Definition of satyagraha in English:

satyagraha

noun

mass noun
  • A policy of passive political resistance, especially that advocated by Mahatma Gandhi against British rule in India.

    • ‘Then in 1919, British plans to intern people suspected of sedition prompted him to announce a new satyagraha.’
    • ‘From the fields I went off to the Bargarh satyagraha.’
    • ‘The main forms of mass struggle in the Valley have been non-violent direct actions - marches, satyagraha and civil disobedience.’
    • ‘The year 1919 saw Mani Bhawan emerge as a centre of satyagraha.’
    • ‘Then, when Gandhi announced a fresh round of satyagraha in 1930, he chose Rajaji to be the first to break the salt laws in South India.’
    • ‘Shanti owned a press, aptly called Motherland Press and, after a while, he began printing Quit India, a clandestine newspaper inciting people to carry out satyagraha against the British.’
    • ‘If we do not get a satisfactory response from you by 15th September 2002, we shall be constrained to launch a nation-wide satyagraha.’
    • ‘Hardiman points out other limitations, such as Gandhi's patriarchal outlook that survived his daring call to women to join satyagraha.’
    • ‘His letter calling people to satyagraha electrified us.’
    • ‘Dr.
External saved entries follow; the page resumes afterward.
Computed values

Sn2HgMn2 (space group Cmce)
functional: DFT (PBE)
ΔE_f: 0.15 eV atom⁻¹

SnHf3O8 (space group C222), at the lattice parameters of Hf3TiO8
functional: LAK
conduction-band effective mass: 0.65 mₑ

TaMo (space group Cmmm)
functional: WC
mean atomic volume: 16.5 Å³/atom

Co7ZrSi8 (space group Pmmm)
functional: MACE-MPA-0 (machine-learned potential)
remark: doubtful: it relaxed to a cell whose proportions differ from the given one's by over 8%
ΔE_f: -0.37 eV atom⁻¹

ordered MoS1.5Se0.5 (space group P3m1), under uniaxial strain of -1.5% in the [1-100] direction
functional: HSEsol
computed minimum direct energy gap: 1.976 eV

HfTi5N6 (space group C2/m)
functional: DFT (PBEsol)
density of states within about 0.4 eV of the Fermi energy: 0.397 states/eV per atom

Cu5Ni5La2 (space group Pmmm)
functional: DFT (PBE)
ΔE_f: -0.25 eV atom⁻¹

ordered Zn0.25Mg0.75 (space group P6_3/mmc)
functional: DFT (PBEsol)
density of states within about 0.2 eV of the Fermi energy: 0.350 states/eV per atom

Ni2Zr2GeSi3 (space group Pm), at the lattice parameters of Ti2Ni2GeSi3
functional: WC
computed energy gap: 0.00 eV

GaAlTl2SSe3 (space group P3m1)
functional: PBE+D3(BJ)
ΔE_f: -0.36 eV atom⁻¹

C15 LaMg2 (space group Fd-3m)
functional: DFT (PBEsol)
density of states within about 0.2 eV of the Fermi energy: 0.913 states/eV per atom

GaAgSeTe (space group Cc), biaxially strained by +2.4% in the (001) plane
functional: DFT (PBEsol)
computed minimum direct energy gap: 0.180 eV

ordered Ga0.5Al0.5N (space group P4/mmm), biaxially strained by -1.6% in the (001) plane
functional: PBE0@PBE
computed energy gap: 3.14 eV

InAuPdPt (space group Pmm2), under biaxial strain of +1% in the (001) plane, other dimensions fixed
functional: DFT (PBE)
density of states within about 0.2 eV of the Fermi energy: 0.299 states/eV per atom
⟨v_F⟩: 8.068 10⁵ m/s
strain energy per atom: 3.444 meV per atom
mean in-plane stress (negative in compression): 3.094 GPa

GeBiGaTe4, 2D slab, at the lattice parameters of GeBiSbTe4
functional: rev-vdW-DF2
remark: doubtful
work function Φ: 4.82 eV

tetragonal perovskite RuSrO3 (space group I4/mcm), under uniaxial strain of +2.4% in the [100] direction
functional: SCAN
magnetization M: 0.02 Bohr magnetons per atom
observed: unstrained RuSrO3 (orthorhombic): saturation moment per atom 0.28 μB (low temperature)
According to HSE06, a Ca₂SeTe(112̄0) slab (#166) (4.4 Å slab) has a theoretical direct band gap of 3.130 eV.
At the PBE level, a (110) surface slab of SiO₂ (silica) (~11 Å thick, outermost O replaced by Se) shows a theoretical direct band gap of 2.786 eV.
According to PBEsol, the (100) surface of BaTeS2 (P-421m) (14.4 Å film) has a theoretical direct band gap of 1.234 eV.
At the HSE06 level, the (010) facet of TiO₂ (titanium dioxide) (#62) (5.5 Å slab) shows a theoretical direct band gap of 5.228 eV. As measured, bulk TiO2 (anatase, I41/amd) has a smallest direct gap of 3.5 eV.
At the GLLB-SC level, a fluorite cadmium fluoride(110) slab (#225) (7.5 Å slab) shows a theoretical direct band gap of 6.590 eV. As measured, bulk CdF2 (Fm-3m) has a smallest direct gap of 8.7 eV.
At the PBEsol level, a ScGaO₃(100) slab (#12) (6.3 Å slab) shows a theoretical direct band gap of 3.648 eV.
At the HSE06@PBE level, an atomically thin sheet of InSbSe₃ (#160) (1 monolayer) shows a theoretical direct band gap of 1.721 eV. In experiments on bulk InSbSe3 (Pnma), the band gap is 0.92 eV (optical measurement).
According to GLLB-SC, tungstenite (tungsten disulfide) (#194) has a theoretical direct band gap of 2.193 eV. In experiments on it, the smallest direct gap is 1.97 eV (roughly, as the A exciton's energy, at an unstated temperature, by spectroscopic ellipsometry, on exfoliated multilayer flakes).
According to HSE06@PBE, an atomically thin sheet of GaSe (gallium selenide) (#187) (4 layers thick) has a theoretical direct band gap of 1.820 eV. Experiment gives bulk GaSe (2H epsilon layered hexagonal, P-6m2) a smallest direct gap of 2.02 eV (300 K, optical absorption).
According to HSE06@PBE, an AlInO₃(101̄0) slab (#194) (11.4 Å slab) has a theoretical direct band gap of 3.031 eV.
According to PBE, an In₃P₂As(010) slab (#44) (12.8 Å slab) has a theoretical direct band gap of 0.741 eV.
At the HSE06 level, an atomically thin sheet of Sb₂Se₃ (antimony selenide) (#62) (2 layers thick) (remark: doubtful: the step to a band edge, which was taken from another method's bands, may not hold here) shows a theoretical direct band gap of 1.364 eV. In the lab, bulk Sb2Se3 (Pnma) shows a smallest direct gap of 1.22 eV.
According to PBE, the (11-20) surface of In3As2Sb (P3m1) (4.4 Å film) has a theoretical direct band gap of 1.680 eV.
At the PBEsol+D3 level, Zn₃SeTe₂ (#156) shows a theoretical direct band gap of 0.719 eV.
At the r²SCAN level, a 6H-zinc sulfide(101̄0) slab (10.8 Å slab) shows a theoretical direct band gap of 1.591 eV. Experiment gives bulk ZnS (6H, P63mc) a band gap of 3.84 eV.
According to HSE06@PBE, a SnGeO₄(100) slab (#113) (9.2 Å slab) has a theoretical direct band gap of 3.340 eV.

At the PBEsol level, ordered Na0.8Li0.2I (R-3m) shows a computed smallest direct gap of 3.669 eV.
According to r2SCAN, Al2GaN3 (P4/nmm) ((110)-plane biaxial strain: +2.4%, cell clamped out of plane) has a computed band gap of 2.41 eV. Measurements on Al2GaN3 (alloy, P63mc) find a band gap of 4.87 eV (film, optical transmittance and reflectance).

Q: What does DFT-r2SCAN give for Cu2ZnO4 (Fd-3m)?
A: The asymmetry parameter of the electric field gradient at O is 0.00, the unsigned quadrupole coupling constant (QCC) of O is 0.935 MHz and the highest O NQR frequency is 0.280 MHz.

DFT results

## La2Ni2Te in R-3m
r2SCAN results
ΔE_f: -0.88 eV per atom

## SrAl₂Ge₂ in #164
r2SCAN+rVV10 results
ΔE_f: -0.49 eV per atom

## Ca₅Al₆ in #65
r2SCAN+rVV10 results
ΔE_f: -0.26 eV per atom

## Hg2ZnTe3 in I-4m2
r2SCAN results
ΔE_f: -0.31 eV per atom

## ScSbO4 in P-421m
r2SCAN results
ΔE_f: -2.55 eV per atom

## LiSc₃Se₄ in #166
r2SCAN results
ΔE_f: -1.82 eV per atom

## elemental silicon (Si) in #74
r2SCAN results
ΔE_f: 0.04 eV per atom

## Cs₂Mg₃W₄O₁₆ in #122
r2SCAN+U results
ΔE_f: -2.45 eV per atom

## MgSeO4 in Cmcm
HSE06 results
ΔE_f: -1.41 eV per atom
measured: MgSeO4 (phase not stated): formation enthalpy = -968.51 kJ/mol (298 K)

## lead(II) metasilicate (PbSiO₃) in #221
r2SCANh results
ΔE_f: -1.96 eV per atom
measured: PbSiO3 (alamosite, P2/c): formation enthalpy = -1144.9 kJ/mol, or -2.3732 eV/atom (298.15 K)

## LaVSb₃ in #57
r2SCAN+rVV10 results
ΔE_f: -0.74 eV per atom

## ordered CuSe₀.₇₅S₀.₂₅ in #156
r2SCAN+rVV10 results
ΔE_f: -0.12 eV per atom

## HgPbSb in #187
r2SCAN+rVV10 results
ΔE_f: 0.07 eV per atom

## (NH₄)₂HfBr₆ in #225
rev-vdW-DF2 results
ΔE_f: -0.80 eV per atom

## Ti₄CP₃ in #164
r2SCAN results
ΔE_f: -1.18 eV per atom

## Ag₂MnO₃ in #92
r2SCAN+U results
ΔE_f: -0.90 eV per atom

## ZnMnS₂ in #122
HSE06 results
ΔE_f: -1.08 eV per atom

## digold sulfide (Au₂S) in #224
r2SCANh results
ΔE_f: -0.14 eV per atom

## Ga₄GeSi₂As₆Se₃ in #5
r2SCAN results
ΔE_f: -0.32 eV per atom

## YSiHBrF₃ in #10
r2SCAN results
ΔE_f: -2.65 eV per atom

## Ta₄CrSi₃ in #140, no spin
r2SCAN results
ΔE_f: -0.55 eV per atom

## ordered LaZr₀.₅Ti₀.₅O₂N in #4
r2SCAN results
ΔE_f: -2.98 eV per atom

## SnGe3B12 in Imm2
r2SCAN results
ΔE_f: 0.03 eV per atom

## In2Ga3O7 in C2/m
r2SCAN results
ΔE_f: -1.90 eV per atom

monoclinic BiVS4 (space group P2/m), (100) in-plane biaxial strain of +2% by PBE+D3(BJ) (remark: doubtful) -> max. atomic spin moment m_s 0.312 μB
monoclinic PdNi3Sn4 (space group Pm) by GGA-PBEsol -> cell volume per atom 17 Å³/atom
trigonal Ti2CrN3 (space group P-3m1), ε_[0001] = +3%, uniaxial by SevenNet-0 (machine-learned potential) -> strain energy per atom 5.099 meV atom⁻¹, uniaxial stress σ (positive in tension) 5.422 GPa
orthorhombic WMoGe2Si2 (space group Amm2), (001) in-plane biaxial strain of +0.5% by PET-MAD-S 1.6 (machine-learned potential) -> cell volume per atom 14 Å³/atom
NbWS2Se2, two-dimensional structure by GGA-PBE (remark: doubtful: it includes the strain energy of another functional's geometry) -> enthalpy of formation -0.8 eV per atom
monoclinic Sn3Ge2SiN8 (space group Pm) by revTPSS (remark: doubtful) -> orientationally averaged effective hole mass (harmonic average) 1.621 m_0
tetragonal Sr2TiNbO6 (space group P4/mmm), (001) in-plane biaxial strain of -1% by PET-OMat-S (machine-learned potential) -> cell volume per atom 13 Å³/atom
CoAgCu2 (space group R3m) by GGA-PBE -> calculated VBM–CBM gap 0.0 eV
β-SbO2 by GGA-PBEsol -> calculated smallest valence-to-conduction band gap at the same k-point 2.283 eV [measured: SbO2 (Pna21): band gap 3.26 eV (powder, UV-vis absorption at room temperature)]
Nb3VC2 (space group P3m1), +1.2% shear strain between [0001] and [11-20] by PET-OMat-S (machine-learned potential) -> strain energy per atom 0.301 meV atom⁻¹, τ 0.655 GPa
orthorhombic AgThCuS3 (space group Cmcm), same cell size and shape as KThCuS3 by r²SCAN (remark: doubtful) -> orientationally averaged effective hole mass (harmonic average) 1.006 m_0
tetragonal Hg4ZnS5 (space group I-4m2) by Stillinger-Weber (force field) -> cell volume per atom 24 Å³/atom
orthorhombic Ba2TiPbO6 (space group Amm2), (001) in-plane biaxial strain of +1.5% by r²SCAN (remark: doubtful) -> orientationally averaged effective hole mass (harmonic average) 0.830 m_0
monoclinic Cd3HgTe4 (space group Pm), ε_[010] = -1.5%, uniaxial by GGA-PBE (remark: doubtful: the gap is so narrow that the bands may be inverted) -> orientationally averaged effective hole mass (harmonic average) 0.071 m_0
Cd5S2Se2Te (space group I-4m2), -1.5% uniaxial strain along [001] by Stillinger-Weber (force field) -> strain energy per atom 1.267 meV atom⁻¹, uniaxial stress σ (positive in tension) -0.970 GPa
orthorhombic FeVO4 (space group Cmmm) by PET-OMat-S (machine-learned potential) -> cell volume per atom 10 Å³/atom [measured: FeVO4 (Cmcm): volume 11.86 Å³/atom (diffraction)]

Simulation summary

## CsCl-type TaW
GGA-PBE results
density of states within about 0.2 eV of the Fermi level: 0.728 states/eV per atom
mean Fermi velocity: 6.786 10⁵ m/s

## zinc-blende AlAs(1 1 0), 8.1-Å-thick slab
PBE0@PBE results
calculated band gap: 2.45 eV
experiment: bulk AlAs (F-43m): band gap 2.16 eV (approximate)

Simulation summary

At the DFT-r2SCAN level, a Pb atom occupying a Hf lattice site (Pb<sub>Hf</sub>) (site 2 of 3) in Hf<sub>3</sub>CN<sub>2</sub> (P-3m1) (5.56% Pb substitution) shows a DOS within ~0.4 eV of E<sub>F</sub> of 0.237 states/eV per atom. At the DFT-PBE level, PdAu (R-3m) (remark: doubtful) shows a DOS within ~0.4 eV of E<sub>F</sub> of 0.660 states/eV per atom.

Krishnabai Nimbkar from Pune had wanted to go on a satyagraha in protest against the kind of politics which played one community against the other.’
    • ‘He became a populist leader and satyagraha spread throughout India.’
    • ‘He unified opposition among the disparate Indian community to the passing of racially discriminatory laws and pioneered the techniques of satyagraha (non-violent resistance), which later were to make him famous.’
    • ‘Gandhi's satyagraha in India, where tens of thousands of villagers defied the British Raj's tax on sail by drying seawater in the 1940s, is another well-known example.’
    • ‘Gandhiji and Sree Narayana Guru held talks at Sivagiri and the Mahatma himself offered satyagraha for several days.’
    • ‘For three weeks before the march, Rajaji undertook a quick tour of Tamil districts, apprising the people on the implication of the forthcoming salt satyagraha.’
    • ‘Many felt that the serene Sannidhanam should not have been made the venue for its satyagraha.’
    • ‘A counter petition was filed against the court case that followed stating that the satyagraha had been peaceful and that the inhabitants of the area were calling for just demands.’
    • ‘This is where Gandhi developed his concept of satyagraha, translated in the west as passive resistance that, in the end, influenced the whole of the colonial world.’
    • ‘India's movement for independence was marked by nonviolence as hundreds of thousands of Indians responded to Mahatma Gandhi's call for satyagraha, which means to be steadfast in truth.’
    • ‘Mohandas K. Gandhi's movement of satyagraha, or non-violent passive resistance in the face of British oppression, formed the key to India's response to British colonization and gave shape to the drive for independence.’

Origin

Sanskrit, from satya ‘truth’ + āgraha ‘obstinacy’.